• [Task item]: Output exactly, please, the lines of the records below from the one containing "isotropic strain within" through the final line.

+++ Records to use

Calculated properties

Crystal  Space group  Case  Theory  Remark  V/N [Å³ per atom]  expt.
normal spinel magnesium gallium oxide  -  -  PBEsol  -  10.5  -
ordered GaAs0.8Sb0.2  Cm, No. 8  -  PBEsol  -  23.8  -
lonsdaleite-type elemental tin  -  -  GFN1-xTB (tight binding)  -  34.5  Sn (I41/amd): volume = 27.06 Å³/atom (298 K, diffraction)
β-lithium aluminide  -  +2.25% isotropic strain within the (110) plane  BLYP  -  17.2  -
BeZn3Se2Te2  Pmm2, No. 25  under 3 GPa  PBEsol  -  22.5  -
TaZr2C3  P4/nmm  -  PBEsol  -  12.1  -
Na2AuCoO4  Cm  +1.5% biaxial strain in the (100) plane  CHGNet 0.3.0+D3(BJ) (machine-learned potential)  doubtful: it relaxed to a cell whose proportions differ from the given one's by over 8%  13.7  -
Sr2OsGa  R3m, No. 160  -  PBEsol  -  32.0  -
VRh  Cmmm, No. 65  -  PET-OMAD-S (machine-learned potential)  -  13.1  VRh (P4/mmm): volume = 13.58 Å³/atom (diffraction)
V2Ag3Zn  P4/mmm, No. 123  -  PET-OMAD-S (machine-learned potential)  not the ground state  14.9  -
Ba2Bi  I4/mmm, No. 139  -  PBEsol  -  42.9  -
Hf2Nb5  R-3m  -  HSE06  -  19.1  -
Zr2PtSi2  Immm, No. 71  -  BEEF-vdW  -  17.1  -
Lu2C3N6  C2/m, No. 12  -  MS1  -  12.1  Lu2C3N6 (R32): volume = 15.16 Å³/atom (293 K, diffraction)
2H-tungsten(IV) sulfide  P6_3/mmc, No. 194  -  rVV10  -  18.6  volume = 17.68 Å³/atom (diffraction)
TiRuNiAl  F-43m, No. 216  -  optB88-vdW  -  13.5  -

++++++

• [Exercise result]:
β-lithium aluminide  -  +2.25% isotropic strain within the (110) plane  BLYP  -  17.2  -
BeZn3Se2Te2  Pmm2, No. 25  under 3 GPa  PBEsol  -  22.5  -
TaZr2C3  P4/nmm  -  PBEsol  -  12.1  -
Na2AuCoO4  Cm  +1.5% biaxial strain in the (100) plane  CHGNet 0.3.0+D3(BJ) (machine-learned potential)  doubtful: it relaxed to a cell whose proportions differ from the given one's by over 8%  13.7  -
Sr2OsGa  R3m, No. 160  -  PBEsol  -  32.0  -
VRh  Cmmm, No. 65  -  PET-OMAD-S (machine-learned potential)  -  13.1  VRh (P4/mmm): volume = 13.58 Å³/atom (diffraction)
V2Ag3Zn  P4/mmm, No. 123  -  PET-OMAD-S (machine-learned potential)  not the ground state  14.9  -
Ba2Bi  I4/mmm, No. 139  -  PBEsol  -  42.9  -
Hf2Nb5  R-3m  -  HSE06  -  19.1  -
Zr2PtSi2  Immm, No. 71  -  BEEF-vdW  -  17.1  -
Lu2C3N6  C2/m, No. 12  -  MS1  -  12.1  Lu2C3N6 (R32): volume = 15.16 Å³/atom (293 K, diffraction)
2H-tungsten(IV) sulfide  P6_3/mmc, No. 194  -  rVV10  -  18.6  volume = 17.68 Å³/atom (diffraction)
TiRuNiAl  F-43m, No. 216  -  optB88-vdW  -  13.5  -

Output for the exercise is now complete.